Hollywood now believes that all genre material must be weekend-winning event spectaculars with “dark” themes and “disorienting” editing, so coming across the honest B-movie craftsmanship of Armored—the number seven movie in America!—feels a bit like witnessing the perfect crime (even if it’s too unassuming to get away with much lucre).
In 2003, the young Los Angeles-born and —bred Hungarian filmmaker Nimrod Antal made Kontroll, an ingenious, pulsating parable-thriller set entirely within the Budapest subway system; returning stateside, he helmed the niftily Hitchcockian, classily skuzzy motel-creeper meta-horror Vacancy on a relative shoestring. He’s once again working with relatively little money, and even fewer producers looming over his shoulder telling him how to spend it—no “protecting the investment” by splurging for a few extra preview-friendly armored-truck smash-ups.
Not that it would have been such a bad idea to throw some money at an uncredited script doctor, to punch up the building-block archetypal characterizations and less-Fulleresque-than-functional corny dialogue (“Was that part of the plan? Huh, was it?!?”) in newbie scribe James V. Simpson’s gruff, earnest script. Still, Simpson sets up a chewy allegory—Iraq hero Ty (Columbus Short) fought for his country, only to come back and find a job, for Captain Ashcroft (geddit?) of Eagle Security (geddit?), protecting other people’s money, including the money of the bank that’s about to foreclose on his house (timely!)—and an efficient structure: a six-pack of armored car guards (mentor Matt Dillon and wild card Laurence Fishburne are the most famous and thus the most prominent), Ty reluctantly included, plot to fake their own hold-up, only to see their too-neat-to-fail plot swerve quickly into manly double-cross and ticking-clock lockdown in a not-entirely-abandoned warehouse.

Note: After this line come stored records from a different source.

In 12.204 -1.23 -6.636
In 6.069 2.314 -6.577
Mg 10.228 2.351 -6.601
In 6.078 -4.485 -6.481
Mg 3.952 -1.079 -6.489
Ag 1.99 2.5 -6.477
Ag 8.331 5.605 -6.482
Mg 4.064 6.028 -6.546
S 8.17 -1.618 -4.311
S 10.394 2.501 -4.185
S 12.152 -1.104 -4.097
S 6.108 2.415 -4.075
S 4.159 -1.034 -4.039
S 2.111 2.305 -3.949
Ag 8.584 0.843 -3.838
Mg 10.21 -2.464 -3.294
Ag 2.016 -2.32 -3.235
In 6.135 -2.265 -3.193
In 0.04 1.224 -3.208
Mg 4.131 1.245 -3.15
S 7.858 0.365 -1.482

S in place of one Mg atom (Ag8In8Mg7S25, charge +1, atomic moments summing to 0.7 μB), relaxed in r2SCAN:
48
Lattice="0.0008 -7.0713 -6.6581 0.0008 7.0713 -6.6581 12.2485 0 0.0412" pbc="T T T"
S 12.138 -1.178 -10.792
S 4.066 -1.107 -10.799
S 6 2.407 -10.754
S 8.098 -1.191 -10.671
S 2.035 2.287 -10.747
S 10.19 2.382 -10.646
Mg 10.117 -2.384 -10.117
In 6.043 -2.293 -9.976
In 12.233 1.203 -10.023
Ag 1.999 -2.391 -9.937
Mg 3.988 1.169 -9.925
Ag 8.144 1.229 -9.849
S 9.955 -2.257 -7.556
S 0.076 -6.016 -7.501
S 4.294 -6.005 -7.5
S 8.302 -5.319 -7.519
S 5.915 -2.287 -7.452
S 12.116 1.038 -7.487
S 4.115 1.1 -7.49
S 1.972 -2.401 -7.392
S 10.318 4.616 -7.443
S 2.093 4.659 -7.385
S 5.998 4.689 -7.442
S 8.144 1.291 -7.332
S 9.888 -4.263 -6.857
In 0.086 5.819 -6.69
Ag 2.174 -4.863 -6.626
In 6.04 -4.586 -6.564
In 12.23 -1.277 -6.605
Mg 3.887 -1.154 -6.586
Ag 1.968 2.224 -6.616
In 6.061 2.316 -6.628
Mg 10.208 2.327 -6.603
Mg 4 5.877 -6.575
Ag 7.93 -1.039 -6.424
Ag 8.205 5.372 -6.412
S 10.333 2.383 -4.156
S 12.097 -1.212 -4.13
S 4.079 -1.113 -4.146
S 2.062 2.269 -4.089
S 6.016 2.401 -4.109
S 8.146 -1.228 -3.932
Ag 8.21 1.222 -3.382
Ag 1.993 -2.37 -3.254
In 6.056 -2.285 -3.293
In 0.064 1.148 -3.3
Mg 4.028 1.168 -3.282
Mg 10.139 -2.411 -3.21

S in place of one Mg atom (Ag8In8Mg7S25, charge -1, atomic moments summing to 0.7 μB), loosely relaxed in r2SCAN:
48
Lattice="0.0008 -7.0713 -6.6581 0.0008 7.0713 -6.6581 12.2485 0 0.0412" pbc="T T T"
S 10.311 2.429 -10.85
S 4.127 -1.073 -10.754
S 12.179 -1.116 -10.774
S 8.18 -1.165 -10.654
S 2.053 2.316 -10.685
S 5.938 2.432 -10.642
In 12.203 1.273 -9.954
In 6.127 -2.254 -9.938
Mg 10.197 -2.297 -9.855
Ag 8.25 1.35 -9.947
Ag 2.019 -2.307 -9.831
Mg 3.973 1.19 -9.828
S 10.292 -2.46 -7.472
S 10.417 4.593 -7.502
S 4.199 -5.864 -7.408
S 12.02 -5.846 -7.404
S 5.967 -2.191 -7.429
S 12.232 1.135 -7.426
S 4.082 1.184 -7.384
S 8.18 1.351 -7.358
S 5.984 4.695 -7.365
S 2.094 4.866 -7.361
S 2.07 -2.306 -7.296
S 8.36 -5.123 -6.938
Ag 8.325 -1.098 -6.772
In 12.199 -1.26 -6.653
In 0.038 5.996 -6.679
Ag 1.927 -4.808 -6.587
In 6.099 2.323 -6.577
Mg 10.274 2.351 -6.608
In 6.022 -4.506 -6.489
Mg 3.963 -1.081 -6.514
Ag 1.977 2.468 -6.521
Mg 4.038 5.999 -6.533
Ag 8.304 5.449 -6.438
S 8.159 -1.498 -4.204
S 10.358 2.505 -4.176
S 12.134 -1.092 -4.12
S 4.134 -1.033 -4.06
S 6.099 2.419 -4.059
S 2.078 2.328 -3.99
Ag 8.437 0.953 -3.873
Mg 10.223 -2.442 -3.286
Ag 1.986 -2.322 -3.256
In 6.086 -2.262 -3.212
In 0.031 1.231 -3.221
Mg 4.076 1.252 -3.196
S 8.079 0.347 -1.422

S in place of one In atom (Ag8In7Mg8S25, charge +1), relaxed in r2SCAN:
48
Lattice="0.0008 -7.0713 -6.6581 0.0008 7.0713 -6.6581 12.2485 0 0.0412" pbc="T T T"
S 12.148 -1.226 -10.839
S 4.076 -1.115 -10.804
S 1.652 2.399 -10.78
S 5.963 2.361 -10.776
S 10.497 2.373 -10.822
S 8.152 -1.216 -10.689
S 0.004 1.415 -10.169
Ag 1.943 -2.368 -9.952
In 6.1 -2.303 -9.982
Mg 10.149 -2.344 -9.912
Mg 3.974 1.137 -9.924
Ag 8.251 1.224 -9.924
S 12.16 -6.01 -7.482
S 5.994 -2.389 -7.466
S 10.244 -2.423 -7.458
S 4.096 1.123 -7.504
S 10.215 4.6 -7.462
S 6.006 4.693 -7.456
S 4.077 -5.947 -7.435
S 2.013 -2.282 -7.388
S 8.142 1.249 -7.389
S 2.073 4.706 -7.375
S 8.152 -5.846 -7.314
S 12.106 1.215 -7.276
Ag 1.963 -4.686 -6.694
Mg 10.206 -4.734 -6.735
In 12.208 -1.154 -6.668
In 6.092 2.321 -6.658
In 6.097 -4.748 -6.645
Mg 4.011 -1.163 -6.624
Ag 8.143 -1.177 -6.608
Ag 1.983 2.252 -6.576
In 12.233 5.746 -6.644
Mg 4.019 5.892 -6.593
Ag 8.164 5.855 -6.565
Mg 10.101 2.349 -6.495
S 4.113 -1.137 -4.165
S 8.163 -1.315 -4.059
S 12.115 -1.146 -4.131
S 5.993 2.388 -4.136
S 2.045 2.294 -4.047
S 10.175 2.411 -4.047
In 6.098 -2.337 -3.304
Mg 4.021 1.152 -3.25
In 12.216 1.229 -3.346
Mg 10.17 -2.327 -3.21
Ag 1.991 -2.183 -3.19
Ag 8.096 1.113 -3.216

Ag in place of one S atom (Ag9In8Mg8S23, charge +1), relaxed in r2SCAN:
48
Lattice="0.0008 -7.0713 -6.6581 0.0008 7.0713 -6.6581 12.2485 0 0.0412" pbc="T T T"
S 5.921 2.37 -10.779
S 8.119 -1.204 -10.69
S 4.002 -1.143 -10.717
S 12.183 -1.101 -10.697
S 10.346 2.385 -10.748
In 0.333 1.379 -10.108
In 6.088 -2.299 -9.978
Mg 10.134 -2.309 -9.93
Mg 3.933 1.17 -9.932
Ag 8.203 1.247 -9.928
Ag 1.947 -2.425 -9.69
S 4.214 -6.086 -7.481
Ag 2.042 -4.911 -7.519
S 10.233 -2.459 -7.481
S 5.99 -2.41 -7.46
S 4.058 1.123 -7.488
S 12.193 1.132 -7.489
S 12.031 -6.015 -7.441
S 8.167 -5.841 -7.356
S 8.141 1.19 -7.382
S 10.223 4.617 -7.427
S 5.985 4.657 -7.425
S 2.009 4.682 -7.302
S 2.02 -2.427 -7.031
In 12.153 -1.198 -6.65
In 6.109 2.282 -6.661
In 6.137 -4.762 -6.634
Mg 4.057 -1.155 -6.616
Ag 8.151 -1.23 -6.555
Mg 10.153 2.313 -6.638
Ag 8.135 5.868 -6.569
Mg 10.12 -4.707 -6.514
Mg 3.992 5.812 -6.513
In 12.2 5.773 -6.532
Ag 1.985 2.257 -6.423
Ag 2.023 -4.09 -4.834
S 4.122 -1.164 -4.159
S 10.21 2.465 -4.181
S 12.062 -1.176 -4.119
S 5.981 2.397 -4.147
S 8.143 -1.252 -4.012
S 1.993 2.228 -3.892
In 6.117 -2.339 -3.271
Mg 4.067 1.115 -3.279
In 12.09 1.183 -3.307
Mg 10.1 -2.426 -3.215
Ag 8.145 1.212 -3.248
Ag 1.985 -1.879 -3.045

Ag in place of one S atom (Ag9In8Mg8S23, charge +3), loosely relaxed in r2SCAN:
48
Lattice="0.0008 -7.0713 -6.6581 0.0008 7.0713 -6.6581 12.2485 0 0.0412" pbc="T T T"
S 6.151 2.373 -10.79
S 4.074 -1.228 -10.731
S 8.221 -1.248 -10.7
S 12.191 -1.235 -10.686
Mg 10.159 -2.514 -9.963
In 6.161 -2.381 -9.988
Ag 8.283 1.14 -9.934
Mg 4.575 0.888 -9.783
In 11.159 0.725 -9.68
Ag 2.145 -2.58 -9.581
S 4.227 -6.059 -7.48
S 6.001 -2.421 -7.482
S 10.196 -2.348 -7.514
S 4.148 1.082 -7.454
S 12.135 1.213 -7.474
S 12.161 -5.925 -7.405
Ag 2.182 -4.756 -7.374
S 8.236 1.249 -7.431
S 5.993 4.649 -7.419
S 10.231 4.655 -7.384
S 8.186 -5.902 -7.307
S 2.011 4.754 -7.34
S 1.954 -2.303 -7.047
In 6.167 -4.763 -6.663
Mg 10.121 -4.659 -6.738
Mg 4.08 -1.195 -6.554
Ag 8.076 -1.168 -6.59
In 12.081 -1.094 -6.59
In 6.169 2.296 -6.648
Ag 2.123 2.369 -6.587
Ag 8.1 5.816 -6.575
In 12.213 5.841 -6.573
Mg 10.152 2.396 -6.495
Mg 4.015 5.835 -6.534
Ag 0.668 -3.729 -5.249
S 10.635 -4.383 -4.315
S 8.152 -1.269 -4.077
S 4.171 -1.185 -4.135
S 12.102 -1.107 -4.072
S 2.097 2.246 -4.052
S 6.095 2.345 -4.148
S 10.204 2.298 -4.081
Mg 4.126 1.109 -3.291
In 0.007 1.257 -3.313
In 6.157 -2.33 -3.244
Ag 8.115 1.081 -3.156
Mg 10.103 -2.247 -3.128
Ag 2.035 -1.81 -3.08

Ag in place of one S atom (Ag9In8Mg8S23, charge -1), loosely relaxed in r2SCAN:
48
Lattice="0.0008 -7.0713 -6.6581 0.0008 7.0713 -6.6581 12.2485 0 0.0412" pbc="T T T"
S 2.158 2.257 -11.061
S 10.172 2.467 -10.951
S 4.095 -1.156 -10.809
S 12.077 -0.972 -10.822
S 6.023 2.365 -10.794
S 8.146 -1.267 -10.686
In 6.098 -2.33 -9.986
Mg 3.979 1.169 -10.014
Mg 10.223 -2.298 -9.918
Ag 1.842 -2.202 -9.89
Ag 8.236 1.197 -9.947
In 0.046 1.578 -9.895
S 4.15 -5.999 -7.529
S 12.073 -5.972 -7.533
S 5.935 -2.418 -7.472
S 10.243 -2.412 -7.494
S 4.088 1.092 -7.532
S 5.969 4.65 -7.491
S 8.132 -5.873 -7.383
S 1.851 -2.194 -7.359
S 8.134 1.145 -7.39
S 10.186 4.538 -7.388
S 2.018 4.804 -7.415
Ag 0.268 1.416 -7.27
Ag 1.97 -4.682 -6.923
In 6.102 -4.783 -6.652
Mg 10.136 -4.686 -6.691
Mg 3.902 -1.225 -6.651
In 6.107 2.274 -6.704
Ag 8.144 -1.321 -6.574
Ag 8.115 5.845 -6.57
In 12.166 5.848 -6.616
Mg 4.004 5.903 -6.596
Mg 10.06 2.268 -6.492
In 12.055 -1.022 -6.366
Ag 2.535 2.667 -6.274
S 4.1 -1.111 -4.204
S 5.964 2.378 -4.188
S 10.212 2.437 -4.08
S 8.125 -1.234 -4.024
S 1.975 2.314 -3.904
S 12.129 -1.388 -3.81
In 6.07 -2.323 -3.361
In 12.157 1.052 -3.407
Ag 2.147 -2.58 -3.302
Mg 4 1.145 -3.297
Ag 8.1 1.209 -3.258
Mg 10.033 -2.47 -3.184

Ag in place of one S atom (Ag9In8Mg8S23, charge -3), relaxed in r2SCAN:
48
Lattice="0.0008 -7.0713 -6.6581 0.0008 7.0713 -6.6581 12.2485 0 0.0412" pbc="T T T"
S 12.083 -1.047 -10.887
S 2.039 2.211 -10.888
S 4.114 -1.138 -10.772
S 5.948 2.388 -10.733
S 8.103 -1.127 -10.576
Ag 1.785 -2.278 -9.898
In 6.108 -2.321 -9.924
Mg 3.926 1.157 -9.939
Mg 10.177 -2.228 -9.846
Ag 8.228 1.362 -9.837
In 12.159 1.401 -9.724
S 4.21 -6.055 -7.473
S 2.424 -2.762 -7.486
S 10.439 -2.389 -7.459
S 4.05 1.079 -7.467
S 10.085 4.74 -7.484
S 6.152 -2.362 -7.4
S 5.959 4.634 -7.423
S 2.006 4.855 -7.449
S 8.112 -5.842 -7.281
S 8.169 1.269 -7.297
Ag 12.23 1.301 -7.118
Mg 10.226 -4.694 -6.759
In 0.49 -1.265 -6.779
Ag 1.778 -5.108 -6.717
In 12.13 5.97 -6.733
In 6.089 -4.741 -6.598
Mg 4.043 -1.266 -6.643
Ag 8.42 -1.206 -6.558
In 6.066 2.246 -6.628
Mg 3.987 5.868 -6.547
Mg 10.029 2.592 -6.374
Ag 8.077 5.881 -6.44
Ag 2.367 2.724 -6.269
In 12.017 1.188 -4.466
S 10.169 -4.619 -4.329
S 4.127 -1.101 -4.182
S 5.899 2.395 -4.111
S 8.12 -1.261 -4.013
S 12.143 -1.328 -4.023
S 1.967 2.282 -3.878
S 9.868 2.597 -3.943
Ag 2.045 -2.497 -3.366
Mg 10.149 -2.431 -3.293
In 6.073 -2.311 -3.288
Mg 3.929 1.145 -3.228
Ag 7.991 1.109 -3.147
S 11.991 1.078 -1.126

Ag in place of one S atom (Ag9In8Mg8S23, charge +2, atomic moments summing to 0.7 μB), loosely relaxed in r2SCAN:
48
Lattice="0.0008 -7.0713 -6.6581 0.0008 7.0713 -6.6581 12.2485 0 0.0412" pbc="T T T"
S 8.076 -1.393 -10.766
S 6.16 2.332 -10.751
S 4.048 -1.238 -10.716
S 12.147 -1.21 -10.735
Mg 10.13 -2.452 -9.995
In 6.066 -2.483 -9.945
Ag 1.938 -2.502 -9.737
In 10.837 0.734 -9.692
Ag 8.037 0.845 -9.706
Mg 4.556 0.865 -9.747
S 12.176 -5.93 -7.476
Ag 2.179 -4.708 -7.543
S 10.222 -2.344 -7.549
S 12.138 1.248 -7.529
S 4.247 -6.046 -7.447
S 6.022 -2.435 -7.435
S 4.136 1.096 -7.42
S 10.251 4.644 -7.447
S 5.992 4.654 -7.379
S 2.02 4.77 -7.353
S 8.178 1.251 -7.268
S 8.286 -5.842 -7.247
S 2.001 -2.212 -7.174
In 12.095 -1.037 -6.658
In 6.213 -4.789 -6.628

Antal brings this boxy, rumbling vehicle in under 90 minutes, and he does it in style—not just spatially coherent cutting, but crisp boxes-within-boxes framings, plus the occasional sub-Sergioleonian low angle and looming close-up. Everybody rips off Hitchcock, always and forever, but Antal seems to have actually learned from him: There’s a really nifty sequence built around of a small, crucial object concealed in a clenched fist—just like in Notorious—and Antal creates tension, throughout, from tightly managed sound design and, especially, offscreen space. The fear of detection—the most effective way to build suspense—is key here, and the metal catwalks and corridors of the warehouse are an ideal environment. (Before he figures out a way to get out, Ty is trapped in the back of one of the armored cars, and forced to watch and wait, like immobile Jimmy Stewart and the immobile spectator, for the bad guys to come get him.)
It’s unclear whether we’ll ever be able to draw an auteurist bead on Antal, but for now, he’s the only genre filmmaker I can name off the top of my head who could have hacked it as a studio assembly-lineman during the postwar years. In a time in which most of my fellow critics are all complained out regarding Hollywood’s willful abdication of “the core competencies”—it’s so, so hard to still complain about incoherent editing in action movies, we lost, apparently, that’s just how they look now—this is not nothing. (Oh, I can name another: Martin Campbell. Why the Bond producers prefer renaissance hack Marc Forster is a whole other, perhaps even longer blog post.) Sony didn’t screen Armored for critics, which is perplexing: if you had to watch Hollywood filler on a regular basis you’d be falling over yourself to overpraise this movie, too. Indeed, we’re far more likely than the average moviegoer to cotton to this resolutely square, comparatively still piece of throwback work. But if you care at all about moviemaking as a fundamentally blue-collar process—like a really nice bit of welding, where the art is in finding the best way to apply your craft—you should see Armored.
Sold! (This screams $7 matinee at the Alpine.)
Damn good movie.
Wow! Now I want to see this. I did really enjoy Antal’s Vacancy. So I guess it’s kinda cool that he got the Rodriguez-produced Predator sequel for this summer?